9. Pemex Investigations Heating Up? In our May 2019 Top 10, we discussed several developments in Mexico suggesting that Mexico and its state oil company, Petróleos Mexicanos (Pemex), “could join Brazil as a major source of anti-corruption investigations and prosecutions in Latin America in the years to come.” In October 2019, there were more indications of this potential development. On October 11, 2019, the Wall Street Journal reported that audio recordings filed in a lawsuit between Pemex and a Mexican oil-field drilling company called Oro Negro suggested evidence of bribery of Pemex officials through success fees paid to their family members or sham consultancies. The report further indicated that DOJ and the U.S. Securities and Exchange Commission (SEC) had opened an investigation into Pemex. In separate news, Carlos Romero Deschamps resigned as head of Mexico’s oil workers union on October 16, 2019, a day after Mexican President Andrés Manuel López Obrador said that the attorney general’s office had received complaints about Romero Deschamps. López Obrador did not provide specifics about the complaints. Romero Deschamps, who had been head of the oil workers union since 1993, was implicated, but never convicted, in the 2000 “Pemexgate” scandal, which involved allegations that Pemex funds were diverted to the campaign account of a PRI presidential contender. While it remains to be seen whether these early Pemex investigations are the harbingers of a Mexican Lava Jato, this is a story to watch in the coming months.
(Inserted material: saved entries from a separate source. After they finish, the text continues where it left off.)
DFT results

Calculations on an isolated pair of neutral Mg and As atoms (lowest electronic state found, relative to the separate atoms) with scalar-relativistic Hartree-Fock (remark: not checked against measurements) yield an interaction potential at an internuclear distance of 1.8 Å of 4.649 eV, an interaction potential at an internuclear distance of 2 Å of 2.034 eV, an interaction potential at an internuclear distance of 2.2 Å of 0.594 eV and an interaction potential at an internuclear distance of 2.4 Å of -0.014 eV.
With scalar-relativistic Hartree-Fock, we obtain for an isolated pair of neutral Co and Tl atoms (lowest electronic state found, relative to the separate atoms) (remark: not checked against measurements; lacks spin-orbit coupling, which matters here) an interaction potential at an internuclear distance of 1.6 Å of 17.54 eV, an interaction potential at an internuclear distance of 1.8 Å of 8.363 eV, an interaction potential at an internuclear distance of 2 Å of 4.051 eV, an interaction potential at an internuclear distance of 2.2 Å of 1.854 eV and an interaction potential at an internuclear distance of 2.4 Å of 0.798 eV.
With scalar-relativistic ωB97M-V, we obtain for the arsenic–barium neutral-atom pair in isolation (lowest electronic state found, relative to the separated-atom limit) (remark: not checked against measurements) an interaction potential at an internuclear distance of 0.7 Å of 887.7 eV, an interaction potential at an internuclear distance of 0.8 Å of 537.6 eV, an interaction potential at an internuclear distance of 0.9 Å of 336.0 eV, an interaction potential at an internuclear distance of 1 Å of 219.4 eV, an interaction potential at an internuclear distance of 1.1 Å of 147.9 eV and an interaction potential at an internuclear distance of 1.2 Å of 101.0 eV.
With scalar-relativistic r2SCAN, we obtain for the zinc–lanthanum neutral-atom pair in isolation (lowest electronic state found, relative to the separated-atom limit) (remark: not checked against measurements) an interaction potential at an internuclear distance of 0.7 Å of 768.8 eV, an interaction potential at an internuclear distance of 0.8 Å of 456.3 eV and an interaction potential at an internuclear distance of 0.9 Å of 274.3 eV.
Calculations on the oxygen–magnesium neutral-atom pair in isolation (lowest electronic state found, relative to the separated-atom limit) with scalar-relativistic MP2 (remark: not checked against measurements) yield an interaction potential at an internuclear distance of 0.07 Å of 12396.3 eV, an interaction potential at an internuclear distance of 0.1 Å of 7349.0 eV, an interaction potential at an internuclear distance of 0.125 Å of 5157.2 eV, an interaction potential at an internuclear distance of 0.15 Å of 3806.2 eV, an interaction potential at an internuclear distance of 0.2 Å of 2303.3 eV and an interaction potential at an internuclear distance of 0.25 Å of 1509.0 eV.
Calculations on the manganese–barium neutral-atom pair in isolation (lowest electronic state found, relative to the separated-atom limit) with scalar-relativistic r2SCAN (remark: not checked against measurements) yield an interaction potential at an internuclear distance of 1.3 Å of 39.17 eV, an interaction potential at an internuclear distance of 1.4 Å of 24.93 eV, an interaction potential at an internuclear distance of 1.5 Å of 15.79 eV, an interaction potential at an internuclear distance of 1.6 Å of 9.971 eV, an interaction potential at an internuclear distance of 1.8 Å of 3.708 eV and an interaction potential at an internuclear distance of 2 Å of 1.163 eV.
Calculations on an isolated pair of neutral V and Ir atoms (lowest electronic state found, relative to the separate atoms) with scalar-relativistic PBE0 (remark: not checked against measurements; lacks spin-orbit coupling, which matters here) yield an interaction potential at an internuclear distance of 1 Å of 132.7 eV, an interaction potential at an internuclear distance of 1.1 Å of 78.27 eV, an interaction potential at an internuclear distance of 1.2 Å of 44.95 eV, an interaction potential at an internuclear distance of 1.3 Å of 24.44 eV, an interaction potential at an internuclear distance of 1.4 Å of 12.14 eV and an interaction potential at an internuclear distance of 1.5 Å of 4.889 eV.
Calculations on the fluorine–iridium neutral-atom pair in isolation (lowest electronic state found, relative to the separated-atom limit) with scalar-relativistic MP2 (remark: not checked against measurements; lacks spin-orbit coupling, which matters here) yield an interaction potential at an internuclear distance of 0.8 Å of 174.2 eV, an interaction potential at an internuclear distance of 0.9 Å of 102.5 eV, an interaction potential at an internuclear distance of 1 Å of 59.92 eV, an interaction potential at an internuclear distance of 1.1 Å of 33.63 eV, an interaction potential at an internuclear distance of 1.2 Å of 17.34 eV and an interaction potential at an internuclear distance of 1.3 Å of 7.476 eV.
With scalar-relativistic MP2, we obtain for an isolated pair of neutral S and Re atoms (lowest electronic state found, relative to the separate atoms) (remark: not checked against measurements) an interaction potential at an internuclear distance of 0.9 Å of 200.8 eV.
With scalar-relativistic PBE0, we obtain for the rubidium–antimony neutral-atom pair in isolation (lowest electronic state found, relative to the separated-atom limit) (remark: not checked against measurements) an interaction potential at an internuclear distance of 0.3 Å of 11071.5 eV, an interaction potential at an internuclear distance of 0.35 Å of 7581.9 eV, an interaction potential at an internuclear distance of 0.4 Å of 5277.5 eV, an interaction potential at an internuclear distance of 0.45 Å of 3737.0 eV, an interaction potential at an internuclear distance of 0.5 Å of 2737.9 eV and an interaction potential at an internuclear distance of 0.6 Å of 1582.5 eV.
Calculations on the phosphorus–tellurium neutral-atom pair in isolation (lowest electronic state found, relative to the separated-atom limit) with scalar-relativistic ωB97M-V (remark: not checked against measurements) yield an interaction potential at an internuclear distance of 0.6 Å of 858.2 eV, an interaction potential at an internuclear distance of 0.7 Å of 518.8 eV, an interaction potential at an internuclear distance of 0.8 Å of 318.1 eV, an interaction potential at an internuclear distance of 0.9 Å of 202.7 eV, an interaction potential at an internuclear distance of 1 Å of 134.0 eV and an interaction potential at an internuclear distance of 1.1 Å of 90.62 eV.
With scalar-relativistic r2SCAN, we obtain for the molybdenum–xenon neutral-atom pair in isolation (lowest electronic state found, relative to the separated-atom limit) (remark: not checked against measurements) an interaction potential at an internuclear distance of 2.4 Å of 1.673 eV, an interaction potential at an internuclear distance of 2.6 Å of 0.804 eV, an interaction potential at an internuclear distance of 2.8 Å of 0.382 eV, an interaction potential at an internuclear distance of 3 Å of 0.173 eV, an interaction potential at an internuclear distance of 3.25 Å of 0.053 eV and an interaction potential at an internuclear distance of 3.5 Å of 0.003 eV.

10. The United Nations and China Sign Anti-Corruption Cooperation Agreement. On October 17, 2019, the United Nations (UN) announced that it had signed a memorandum of understanding on cooperation in combatting corruption with the National Commission of Supervision of the People’s Republic of China. According to the announcement, the new agreement will allow the UN’s Office on Drugs and Crime (UNODC) and China to strengthen cooperation on implementing the UN Convention Against Corruption (UNCAC) in key areas such as prevention, criminal justice responses to corruption offenses, law enforcement cooperation, and stolen asset recovery. Given China’s significant role in the world economy, any effort to combat corruption involving China has the potential to significantly impact foreign bribery enforcement.